Have you ever felt what it’s like to be the only tourist in an entire country? I’ve always been drawn to remote places – the ones that cause people’s faces to turn into question marks when you say you’re going there. Perhaps it’s a pattern I picked up from my father, who relayed his love for obscure locations to my siblings and I through experiences such as staying in a hidden jungle village on the north coast of Bali, or eating tacos sitting on plastic chairs in the back alleys of a tiny town in Mexico.
Although I can appreciate the appeal of famous spots like Paris and Rome, given the choice I tend to find myself drifting towards lesser known corners of the world. Thus, as I began backpacking solo through Southeast Asia, a place called East Timor caught my attention. As it came onto my radar I began asking around in search of information from someone who had been there. Yet the more backpackers I asked, the more I came to expect the same reaction – a blank stare, an uncomfortable silence, the usual question of “where’s that?”
Naturally this intensified my desire to go there, so I finally took the plunge. As fate would have it, the night before I was set to leave the universe intervened with a sign of encouragement. I was standing at the front desk booking a shuttle to the airport when I overheard the woman next to me doing the same. Her flight was at the same time, and when the receptionist asked her where she was going, she mentioned “Dili.” I turned to her with a look of shock.
“Dili, as in the capital of East Timor?”
“Yes – I work there. I am returning from holiday.”
I was stunned. She was the first person I had met in my 8 months of travel through SE Asia who had been there before.

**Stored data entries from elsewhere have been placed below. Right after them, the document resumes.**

DFT results

| formula | system | theory | remark | result |
|---|---|---|---|---|
| rupture of the Si–N linkage upon OH⁻ attack on Si(NHSiH3)2(NH2)–NHSiH3 (a molecular model of silicon nitride) in aqueous media | 3 extra explicit H2O, [etchant] = 1 M, associative pathway | r2SCAN-D4/SMD//B3LYP-D4 | this method missed its lab check; ωB97M-V's Si-N barriers are far below those from measured etch rates | ΔG‡(25 °C, largest rise from reactants or any earlier minimum) 50.4 kJ/mol; log10 of the reaction rate per bond in 1/s from the Eyring equation at 25 °C with 1 M etchant 4.0 |
| bare NiSi(010), in the setting Pnma, whose b is the shortest axis | N atom (bonded to 2 Si and 2 Ni of the surface) of reacted NO (split into N (on Ni and Si) and O (on Si)), coverage 0.89 per nm² | PBEsol ΔSCF on r2SCAN+rVV10 geometries | its lab check passed, but had no case like this; the thin slab distorts; the surface is metastable, as it has a lower form; other products may be lower | N 1s BE (vs. E_F, one-point calibration to experiment) 396.85 eV |
| Pt(111) at a terrace loading of 8.4 F/nm² | etch step *PtF3 + *F → PtF4(g) (the Pt is an adatom, and takes F from the terrace), in-plane supercell area: 1.07 nm2 | rev-vdW-DF2//r2SCAN+rVV10 | not checked against measurements; a higher saddle may lie on the way; the open-shell product is less sure | maximum energy climb along the path through desorption, from any state to a later one 1.95 eV |
| the gas-phase ion-pair formation e⁻ + Al(NEt2)3 → Al(NEt2)2⁻ + NEt2⁺ (rearranged) + e⁻ | - | PBE0-D3(BJ)//ωB97X-D3(BJ) | not checked against measurements | reaction threshold energy from thermochemistry at 0 K 7.80 eV |
| Fe adatom defect in free-standing monolayer MoS2 (2H phase) | - | rev-vdW-DF2 | not checked against measurements | uncharged-defect formation energy (μ_Fe from bulk bcc Fe) 2.74 eV |
| amorphous indium gallium zinc oxide with an atomic ratio of In:Ga:Zn = 1:2:1 | In atom (bonded to 5 O; 3.52 Å from the defect) at interstitial H (charge -1; as a hydroxyl; nearest metals Ga at 2.5 Å, Ga at 2.6 Å, Zn at 2.6 Å, In at 2.8 Å and Ga at 2.8 Å) | LAK on r2SCAN geometries | such values missed their lab check, which had only other elements; a learned potential made the glass; it may ionize in a larger cell; metals trap two of the electrons, and in HSE06 such forms are almost never as stable as charge +1 | ¹¹⁵In quadrupolar coupling constant C_Q 267 MHz |
| the reaction CCHC* → CCC* + H* on Si-terminated TiSi(210) (axes b < c < a) | - | optB88-vdW//rev-vdW-DF2 | the same calculation in rev-vdW-DF2 missed its lab check | activation energy from the adsorbed reactant 1.61 eV |
| AlN (10-10) face with all top aluminum sites singly occupied by NH2 and all top nitrogen sites singly occupied by hydrogen | surface Al atom (bonded to 4 N; 2.7 Å below the surface's top heavy atom; one of 6 alike) | HSE06 ΔSCF on r2SCAN+rVV10 geometries | its lab check passed, but had no case like this; its calibration, in a metal, may not carry over | E_B(Al 2p3/2) (E_vac = 0, calibrated to one experimental line) 77.51 eV |
| stack of SiO2 on the polar faces of 4H-SiC (model 3) | interface 2, the C face, (000-1), of 4H-SiC against SiO2 | TASK | one small model of the interface; the same calculation in HSE06 missed its lab check | valence band offset (VBM of 4H-SiC less that of amorphous SiO2) 2.43 eV; conduction band offset (CBM of amorphous SiO2 less that of 4H-SiC) 3.11 eV |
| Gd-substituted wurtzite AlN (16.7% cation-site substitution) | film orientation (0001), 0% biaxial strain, single quasi-random Al40Gd8N48 supercell, mono-domain | LDA | the same calculation in r2SCAN+rVV10 missed its lab check | d33,f along the film normal 6.11 pm/V |
| clean Ru(0001) surface | C atom (in CO; bonded to O, and to 3 Ru of the surface) of the adsorbed product of the step Ru(dmbd)(CO)3 → Ru(dmbd)(CO)2* + CO* (dmbd = 2,3-dimethylbutadiene), at a coverage of 0.99/nm² | PBEsol ΔSCF on r2SCAN+rVV10 geometries | not checked against measurements; the product may have lower forms | C 1s CLS with the bare-surface work function added, vs. gaseous Ru(dmbd)(CO)3 (C site bonded to O and Ru) -2.67 eV |
| gaseous Cu(OMe) | name: methoxocopper | ωB97M-V without VV10//ωB97X-D3(BJ) | - | electric dipole moment 4.01 D |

| crystal | symmetry | system | experiment | functional | result |
|---|---|---|---|---|---|
| Heusler Co2FeGe | Fm-3m | - | saturation moment per atom = 1.43 μB (L2_1) | r2SCAN | net moment 1.5 μB per atom |
| Al3Si11C10N4 | P-4m2 | - | - | PBEsol | shear modulus 160 GPa; Young's modulus 386 GPa |
| LuCoC | P4<sub>2</sub>/mmc | - | - | r2SCAN | volume 14 Å³ per atom |
| NaLiSr<sub>4</sub>Co<sub>16</sub>Al<sub>12</sub>Si<sub>4</sub> | P4mm | - | - | r2SCAN | energy of formation -0.5 eV per atom |
| Ni<sub>9</sub>RuCu<sub>2</sub> | P-3m1 | hydrogen in an interstitial position (H<sub>i</sub>) | - | r2SCAN | volume that one added H atom takes up 2.1 Å³; change of the cell's net moment with one H atom added -0.63 μB |
| dry ice (CO<sub>2</sub>) | - | - | - | r2SCAN | energy of formation -1.4 eV per atom |
| Ba<sub>3</sub>SnO | P6<sub>3</sub>/mmc | - | - | r2SCAN+rVV10 | density 5.63 g/cm³; energy above competing phases 29 meV/atom; cohesive energy 4.24 eV/atom |
| AcAgO2 | R-3m | - | - | r2SCAN | volume 21 Å³ per atom |
| LiFe<sub>2</sub>Ir<sub>4</sub>Ga | P4/mmm | (001) surface plane | - | r2SCAN | work function 3.9 eV |
| AcCuSb<sub>2</sub> | I4/mmm | - | - | PBEsol | energy of formation -0.7 eV per atom |
| TiMoSb | I4/mmm | - | - | r2SCAN | shear modulus 50 GPa; Young's modulus 129 GPa |
| ZrTiO4 | P2/c | - | ZrTiO4 (alloy, Pbcn): formation enthalpy = -2024 kJ/mol (298 K, oxide-melt solution calorimetry) | r2SCAN | energy of formation -3.5 eV per atom |
| Sr<sub>7</sub>CuBi<sub>2</sub> | Cmc2<sub>1</sub> | - | - | r2SCAN+rVV10 | energy of formation -0.5 eV per atom |
| Li<sub>2</sub>GdSiN<sub>3</sub> | C2/m | - | - | r2SCAN | largest atomic moment 6.86 μB; magnetisation 0.00 T; lead of parallel spins over the best other order -2 meV per magnetic atom |
| Ca<sub>4</sub>Fe<sub>6</sub>Ni<sub>5</sub> | P-62m | - | - | r2SCAN | shear modulus 27 GPa; Young's modulus 72 GPa |
| ZnInAlSnN4 | P21 | - | - | G0W0@r2SCAN (with r2SCAN's spin-orbit coupling added) | computed least direct gap by G0W0 with spin-orbit coupling 2.22 eV; computed excess of the least direct gap over the band gap by G0W0 with spin-orbit coupling 0.00 eV |
| Mg<sub>3</sub>Cu<sub>2</sub> | P4<sub>2</sub>/mnm | - | - | r2SCAN | volume 17 Å³ per atom |
| Zr<sub>10</sub>Pb<sub>3</sub>B<sub>14</sub>Bi | P3m1 | - | - | r2SCAN | density 7.96 g/cm³; energy above competing phases 42 meV/atom; cohesive energy 6.35 eV/atom; states at Fermi level 0.21 per eV per atom |
| ordered BeTe<sub>0.25</sub>Se<sub>0.75</sub> | Pmn2<sub>1</sub> | start: r²SCAN | - | GW (G0W0@r2SCAN) | computed band gap 4.4 eV |
| Pd<sub>3</sub>Pb<sub>3</sub>Bi<sub>4</sub> | R-3 | - | - | r2SCAN+rVV10 | shear modulus 12 GPa; Young's modulus 34 GPa |
| Sc<sub>3</sub>Ti<sub>2</sub>B<sub>4</sub>N<sub>3</sub> | P6<sub>3</sub>mc | - | - | r2SCAN | volume 10 Å³ per atom |
| AgCd<sub>4</sub>Al(BF<sub>4</sub>)<sub>4</sub>F<sub>12</sub> | P-1 | - | - | r2SCAN+rVV10 | volume 12 Å³ per atom |
| KSi<sub>3</sub>P<sub>2</sub> | C2/m | - | - | r2SCAN+rVV10 | mean surface energy of the equilibrium shape 0.67 J/m²; share of the equilibrium shape on its main form of face 50 %; flatness of the equilibrium shape 2.08; elongation of the equilibrium shape 1.16; sphericity of the equilibrium shape 0.81; formation energy of a 5 nm particle -0.207 eV per atom |
| Na2LiBiO4 | P2/c | neutral O vacancy, O-rich | - | r2SCAN+rVV10 | defect formation energy 2.2 eV |
| ZrTaWC3 | C2/m | - | - | r2SCAN | volume 11 Å³ per atom |
| Ni<sub>2</sub>BiTe | P-6m2 | - | - | r2SCAN | volume 19 Å³ per atom |
| CaNiSi<sub>2</sub> | Cmcm | (100) surface plane, ISPIN = 1 | - | r2SCAN | work function 3.6 eV |
| Pt<sub>8</sub>GaAs | P4/m | - | - | r2SCAN+rVV10 | net moment 0.0 μB per atom |
| Nb<sub>2</sub>MoO<sub>8</sub> | P1 | - | - | HSE06 | energy of formation -2.4 eV per atom |
| NaSnP | P-3m1 | - | - | r2SCAN+rVV10 | shear modulus 23 GPa; Young's modulus 58 GPa |
| HgC<sub>8</sub>F<sub>15</sub> | P-1 | - | - | rev-vdW-DF2 | density 2.93 g/cm³; energy above competing phases 411 meV/atom |
| Ta4PtZn2 | Cmmm | (011) surface | - | r2SCAN | surface energy 2.4 J/m² |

Simulation summary

Within HSE06, orthorhombic BiSeO3Cl (space group P2_12_12_1) is found to have a computed min. direct gap of 4.85 eV, a computed E_g (with SOC) of 4.07 eV and a computed lowest direct energy gap with spin–orbit effects of 4.10 eV.

Within HSE06, Ge7Si9 (space group P1) is found to have a computed min. direct gap of 1.11 eV and a computed E_g (with SOC) of 0.97 eV.

monoclinic K2Cd(SeCN)4·2H2O (space group C2/c) was studied in HSE06, where its computed min. direct gap equals 4.00 eV and its computed E_g (with SOC) equals 3.99 eV.

monoclinic HgCsIBr2 (space group P2_1/m) was studied in HSE06, where its computed min. direct gap equals 3.17 eV, its computed E_g (with SOC) equals 3.01 eV and its computed lowest direct energy gap with spin–orbit effects equals 3.01 eV.

monoclinic V2CrTe3Se (space group Cm) was studied in HSE06, where its computed min. direct gap equals 0.58 eV.

monoclinic Mn2Zn3Si4O14 (space group C2/c) was studied in r2SCAN+U, where its computed min. direct gap equals 1.98 eV.

Within HSE06, monoclinic LaPb2NaCl8 (space group P2/m) is found to have a computed min. direct gap of 4.57 eV, a computed E_g (with SOC) of 3.92 eV and a computed lowest direct energy gap with spin–orbit effects of 3.92 eV.

hexagonal Ca3As2P (space group P-62m) was studied in HSE06, where its computed min. direct gap equals 1.67 eV and its computed E_g (with SOC) equals 0.40 eV.

Within HSE06, rhombohedral ZnK4As2 (space group R-3m) is found to have a computed min. direct gap of 1.49 eV and a computed E_g (with SOC) of 1.42 eV.

hexagonal tin(IV) sulfide (space group P6_3/mmc) was studied in HSE06, where its computed min. direct gap equals 2.53 eV, its computed E_g (with SOC) equals 2.25 eV and its computed lowest direct energy gap with spin–orbit effects equals 2.52 eV. Measurements on SnS2 (P-3m1) find a smallest direct gap of 2.88 eV (optical measurement) and a band gap of 2.2 eV (298 K, direct).

Within GW (G0W0@r2SCAN), monoclinic ordered Sc0.25Al0.75N (space group Cm) is found to have a computed min. direct gap of 5.57 eV, a QP renormalization factor Z_VBM of 0.78 and a Z factor at the conduction band edge of 0.82.

Within HSE06, CaBe2(PO4)2 (space group P21/c) is found to have a computed min. direct gap of 7.87 eV and a computed E_g (with SOC) of 7.87 eV.

Within HSE06, monoclinic Hf2ZnNa2Se6 (space group C2/m) is found to have a computed min. direct gap of 2.20 eV, a computed E_g (with SOC) of 1.59 eV and a computed lowest direct energy gap with spin–orbit effects of 2.18 eV.

CuPd2F6 (space group P42/mnm) was studied in HSE06, where its computed min. direct gap equals 3.38 eV.

orthorhombic Y4O4S3 (space group Amm2) was studied in HSE06, where its computed min. direct gap equals 3.09 eV and its computed E_g (with SOC) equals 3.09 eV.

Within HSE06, Li3Y(BO3)2 (space group P21/c) is found to have a computed min. direct gap of 7.08 eV and a computed E_g (with SOC) of 6.98 eV.

Within r2SCAN+rVV10, monoclinic C9H4FeN2O4 (space group P2_1/c) is found to have a computed min. direct gap of 1.12 eV.

Within HSE06, rhombohedral GdNaTe2 (space group R-3m) is found to have a computed min. direct gap of 1.97 eV and a computed E_g (with SOC) of 1.55 eV.

orthorhombic VIn2F4 (space group Pbam) was studied in HSE06, where its computed min. direct gap equals 0.27 eV.

monoclinic Mn3Fe3P4O16 (space group P2_1) was studied in HSE06, where its computed min. direct gap equals 3.97 eV.

monoclinic Rh2PtK2O6 (space group C2/m) was studied in HSE06, where its computed min. direct gap equals 3.41 eV, its computed E_g (with SOC) equals 3.20 eV and its computed lowest direct energy gap with spin–orbit effects equals 3.42 eV.

hexagonal lead(II) sulfide (space group P6_3/m) was studied in HSE06, where its computed min. direct gap equals 2.26 eV, its computed E_g (with SOC) equals 1.54 eV and its computed lowest direct energy gap with spin–orbit effects equals 1.62 eV. Experimentally, PbS (Fm-3m) has a band gap of 0.41 eV (direct). Experimentally, PbS (rocksalt, Fm-3m) has a smallest direct gap of 0.41 eV (300 K).

orthorhombic CrGaNa2F8 (space group Cmmm) was studied in HSE06, where its computed min. direct gap equals 5.26 eV.

orthorhombic MgCuRbTe2 (space group Cmme) was studied in HSE06, where its computed min. direct gap equals 3.11 eV, its computed E_g (with SOC) equals 2.82 eV and its computed lowest direct energy gap with spin–orbit effects equals 2.98 eV.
| Formula | System | Method | Remark | Result |
|---|---|---|---|---|
| non-crystalline Si3N4 with 4.3 surface NH2 and 4.3 surface NH per square nanometer | MoCl5 adsorbed on a full inhibitor layer of butylamine (bound by BuNH2 → C4H11N*; 1.7 per nm²), less one molecule per cell,, lateral cell area 1.16 nm², under 10 Pa of gas | transition-state theory on HSE06-D3(BJ)//r2SCAN+rVV10 | not checked against measurements; a better pose may have been missed; one patch of a glass that a learned potential made; the slab has a lower form; with estimated vibrations | log10 of the fractional coverage of physisorbed or chemisorbed intact molecules in equilibrium with the gas at 400 °C, not counting reactions -1.2 |
| amorphous carbon-doped silicon oxide (SiCOH) with a methyl/Si molar ratio of two thirds (represented by Si27C18O45H54) | one NH3 molecule, at the saddle point for passage through one cell's bottleneck, whose centre lies 1.89 Å from the closest atom of the undistorted glass network, closest approach 1.87 Å between H and H | r2SCAN+rVV10 | the glass is a bond-switching model; a lower path may be missing | harmonic wavenumber ν̃ of the highest-frequency guest mode in a rigid glass matrix 3630 1/cm; 2nd highest harmonic eigenfrequency of the guest with the glass immobilised 3570 1/cm; harmonic wavenumber ν̃ of the 3rd highest guest mode in a rigid glass matrix 3470 1/cm; 4th highest harmonic vibrational wavenumber of the guest in the rigid glass 1660 1/cm; 5th highest harmonic vibrational wavenumber of the guest in the rigid glass 1640 1/cm; 6th highest harmonic vibrational wavenumber of the guest in the rigid glass 1070 1/cm |
| the gas-phase ion-pair formation e⁻ + MoCl4(NEt2) → MoCl4⁻ + NEt2⁺ (rearranged) + e⁻ | - | B2GP-PLYP-D3(BJ)//ωB97X-D3(BJ) | not checked against measurements | thermochemical onset at 0 K 4.59 eV |
| InGaZnO4 (amorphous, low density, 4.75 g/cm³) | O atom (neighbours Zn at 1.95 Å (which has 3 O), Zn at 2.09 Å (3 O), In at 2.15 Å (5 O), In at 2.18 Å (5 O); 2.77 Å from the defect) at an O vacancy holding one H (charge -1; as H on metal; the missing O was bonded to 1 In and 3 Zn; nearest metals Zn at 1.7 Å, In at 2.0 Å, Zn at 2.3 Å, Zn at 3.1 Å and Zn at 3.2 Å) | HSE06 on r2SCAN geometries | such values missed their lab check; a learned potential made the glass; it may ionize in a larger cell; metals trap two of the electrons, and in HSE06 such forms are almost never as stable as charge +1; the sign means little, as η is near 1 | ¹⁷O quadrupolar coupling constant C_Q 2.17 MHz; quadrupole asymmetry parameter η 0.97 |
| La-doped zinc-blende Al0.75Sc0.25N (8.33% of cations replaced) | unstressed, disorder represented by a single Al32Sc12La4N48 quasirandom cell | HSE06 on r2SCAN+rVV10 geometries | this method missed its lab check | calculated Eg (counting any defect levels) 3.6 eV |
| Cr-doped layered hexagonal AlN (4.17% of cation sites, layers held flat) | unstressed, disorder represented by a single Al46Cr2N48 quasirandom cell | HSE06 on r2SCAN+rVV10 geometries | not checked against measurements | relative energy with respect to the wurtzite phase 179.0 meV per formula unit |
| amorphous InGaZnO_x (In/Ga/Zn molar ratio 1/3/2) | Ga atom (bonded to 4 O; 3.39 Å from the defect) at interstitial H (charge -1; as H on metal; nearest metals Zn at 1.7 Å, Zn at 1.7 Å, Zn at 2.4 Å, Zn at 3.1 Å and In at 3.1 Å) | r2SCAN meta-GGA | such values missed their lab check; a learned potential made the glass; usually not the lowest form at this charge; the sign means little, as η is near 1 | ⁷¹Ga NMR quadrupolar coupling parameter C_Q 10.9 MHz; quadrupole asymmetry parameter η 0.95 |
| amorphous InGaZnO_x (In/Ga/Zn molar ratio 4/1/1) | In atom (neighbours O at 2.13, 2.15, 2.17 and 2.24 Å; H at 1.77 Å; nearest metal In at 3.08 Å; 1.77 Å from the defect) at interstitial H (charge -1; as H on metal; nearest metals In at 1.8 Å, In at 2.5 Å, In at 2.9 Å, Zn at 3.3 Å and Zn at 3.5 Å) | r2SCAN meta-GGA | not checked against measurements; a learned potential made the glass; usually not the lowest form at this charge; includes a lasting rearrangement of the glass; without the cell's charged background, about 0.2 eV higher per unit of positive charge; with the core hole its sign may differ | initial-state In 1s core-level binding energy shift relative to the In average in the defect-free film -0.02 eV; initial-state contribution to the In 1s binding energy shift, referenced to the same atom with no defect present -0.17 eV |
| pre-reaction complex of the gas-phase reaction Si(OCH3)3(CH2CH2CH3) + HOSiH2OSiH2OH → Si(OCH3)2(CH2CH2CH3)(OSiH2OSiH2OH) + CH3OH | singlet; path: proton relay through the neighboring OH; second reactant: a molecular model of a pair of neighbouring silanols; surface modeled: silica | PBE0-D3(BJ)//ωB97X-D3(BJ) | not checked against measurements | enthalpy relative to the separated reactants at 298 K -61.3 kJ/mol |
| gaseous GeH(SiH3) | name: hydrido(silyl)germanium | binary-encounter-Bethe (BEB) theory on Hartree-Fock orbitals with an ωB97M-V threshold | not checked against measurements | electron-impact total ionization cross section (TICS) at 10 eV 0.386 Å²; electron-impact total ionization cross section (TICS) at 12 eV 1.16 Å²; electron-impact total ionization cross section (TICS) at 15 eV 2.71 Å²; electron-impact total ionization cross section (TICS) at 20 eV 5.01 Å²; electron-impact total ionization cross section (TICS) at 30 eV 7.82 Å²; electron-impact total ionization cross section (TICS) at 50 eV 9.20 Å² |
| the reaction Mo((CH3)3CNH2)(NH)* → Mo(NH)* + (CH3)3CNH2* on Mo/N-terminated β-Mo2N(001) | - | optB88-vdW//rev-vdW-DF2 | the same calculation in rev-vdW-DF2 missed its lab check; no saddle, and the path may rise further | Ea along the proposed path (from the adsorbed reactant) 0.41 eV |
| reaction Ir(C2H4)2(Cp)* → Ir(cyclo[CCHCHCHCH])(C2H4)2* + H* on Si-terminated IrSi(011) (axes b < a < c) | - | rev-vdW-DF2 | - | carbon-hydrogen distance in the activated complex (bond being broken) 1.50 Å; ν_imag of the transition state (magnitude, slab frozen) 783 1/cm; net Bader charge of the adsorbate at the transition state -0.13 e; ZPE correction to Ea,fwd -0.19 eV |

## cubic scandium oxide (No. 206), Sc vacancy complexed with H at an interstitial site, minimum-energy configuration at every charge state
hybrid DFT (HSE06) results
remark: not checked against measurements
transition level (0/2−) above E_v: 1.50 eV
pressure coefficient of the energy separation from the VBM up to the (0/-2) level: 2 meV/GPa
linear pressure coefficient of E_CBM − ε(0/-2): 7 meV/GPa

## the gas-phase reaction TaCl4(OEt) → TaHCl4 + MeCHO
ωB97M(2)//PBE0-D3(BJ) results
remark: not checked against measurements
reaction enthalpy ΔH_r at T = 298 K: 223.0 kJ mol⁻¹

## single As-for-Ti substitution 4.0 Å under the terminating Al plane of Al3Ti(110), arsenic relaxes away from the ideal site
rev-vdW-DF2 results
z(As) − z(top atoms of clean surface): -2.71 angstrom
off-center displacement of As: 1.32 angstrom
As–Al nearest-neighbour distance: 2.56 angstrom
As–Ti nearest-neighbour distance: 3.02 angstrom
QTAIM charge of As: -1.52 e
largest host-lattice atomic displacement u_max: 0.96 angstrom

## gas-phase dissociative ionization e⁻ + RuCp(SiH3)(CO)2 → Ru(SiH3)(CO)2 + Cp⁺ + 2 e⁻
r2SCAN-D4//ωB97X-D3(BJ) results
remark: not checked against measurements
thermochemical threshold E_th(0 K): 12.69 eV

## CH3C* → CH3* + C* on Al-terminated θ-CuAl2(001)
rev-vdW-DF2 results
remark: this method missed its lab check
energy barrier for the surface reaction from the adsorbed initial state: 2.00 eV

## quartz (silica) (No. 154), N at an interstitial site, spin-polarized, total moment 0 μB at charge state +1 and 1 μB at charge state 0
hybrid DFT (HSE06) results
remark: such values missed their lab check
reorganization energy in charge state +1, from the optimized geometry of charge state 0: 1.54 eV
mean number of phonons emitted (Huang–Rhys factor) on relaxing in charge state +1 from the charge 0 geometry: 25
effective phonon frequency ħΩ for charge state +1 in the +1/0 configuration coordinate diagram: 55 meV
reorganization energy in charge state 0, from the optimized geometry of charge state +1: 1.62 eV
mean number of phonons emitted (Huang–Rhys factor) on relaxing in charge state 0 from the charge +1 geometry: 25
effective phonon frequency ħΩ for charge state 0 in the +1/0 configuration coordinate diagram: 58 meV

## rhombohedral BaTiO3 (R3m), Ga on Ba's site
r2SCAN with HSE06 band edges results
remark: the host's gap is unsure; this method missed its lab check
transition level (1+/1−) above E_v: 2.85 eV
transition level (1+/1−) below E_c: 1.11 eV

## InGaZnO4 in the amorphous phase, O atom (neighbours Ga at 1.85 Å (which has 3 O), Zn at 1.93 Å (4 O), In at 2.09 Å (6 O); 3.51 Å from the defect) at an O vacancy (charge +1; the missing O was bonded to 1 In, 1 Ga and 1 Zn; nearest metals Zn at 1.9 Å, Ga at 2.0 Å, In at 2.6 Å, Ga at 2.6 Å and In at 2.9 Å)
LAK on r2SCAN geometries results
remark: not checked against measurements; a learned potential made the glass; it may ionize in a larger cell; this form is never the stable one in HSE06
A_iso(¹⁷O): -27.0 MHz
¹⁷O hyperfine principal value (smallest in magnitude): -16.2 MHz
¹⁷O hyperfine tensor eigenvalue of second-largest magnitude: -16.7 MHz
largest-magnitude principal value of the ¹⁷O hyperfine tensor: -48.0 MHz

## Cl atom loss from gas-phase InCl3(NH3)⁻ to give InCl2(NH3)⁻
ωB97M-V//ωB97X-D3(BJ) results
remark: not checked against measurements
dissociation energy at 0 K: 2.81 eV

## Nb,N-codoped polar orthorhombic HfO2 (Pca2₁) with Nb on 12.5% of cation sites and N on 6.25% of anion sites, stress-free boundary conditions, one quasirandom Hf28Nb4O60N4 simulation cell, whole-cell polarization switching that swaps polar and spacer layers
DFT-PBEsol results
remark: the same calculation in r2SCAN+rVV10 missed its lab check; real films switch at far lower fields
homogeneous-switching coercive field from the path's steepest slope, forward: 15.3 MV/cm
intrinsic switching field from the maximum slope of the energy path, backward: 10.7 MV/cm

## Si solute at the (11-24)[1-100] STGB in hcp Ru, interstitial occupancy, solute areal density of 1.55×10¹⁴ cm⁻²
DFT (r2SCAN) results
minimum Si-Ru distance: 2.28 angstrom
Q_Bader of solute Si: 0.95 e
extra boundary-normal displacement of the grains compared with the clean boundary (positive = expansion): 0.14 angstrom

## bare monoclinic ZrO2(-111), recoil ejection of O from the surface, kick along the outward normal to the O atom, which has 3 O-Zr bonds to the surface and lies 0.45 Å below the highest atom, 1.33 nm² cell at 0 K
RPBE on r2SCAN geometries results
remark: not checked against measurements
rigid dissociation energy for loss of neutral O (no atoms relaxed): 8.76 eV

We agreed to share a shuttle, and I went to bed comforted knowing I could gain some valuable information from her on that ride the following morning.
Our small plane bumped to a halt in an empty lot surrounded by barren, dusty hills with a faded sign stating some form of greeting in Portuguese (the official language of Timor Leste). I disembarked, walked through the airport the size of a house, and grabbed my backpack. Janine, the lady who worked there, offered to give me a ride. I was staying at ‘East Timor Backpackers,’ the only hostel in the country, and had figured I would meet fellow travelers there. Her expat friend picked us up in a dust-covered no-nonsense 4×4 vehicle and within ten minutes dropped me off. I waved goodbye and approached the concrete wall lined with shards of broken glass, a haphazard ‘East Timor Backpackers’ spray painted in black on it.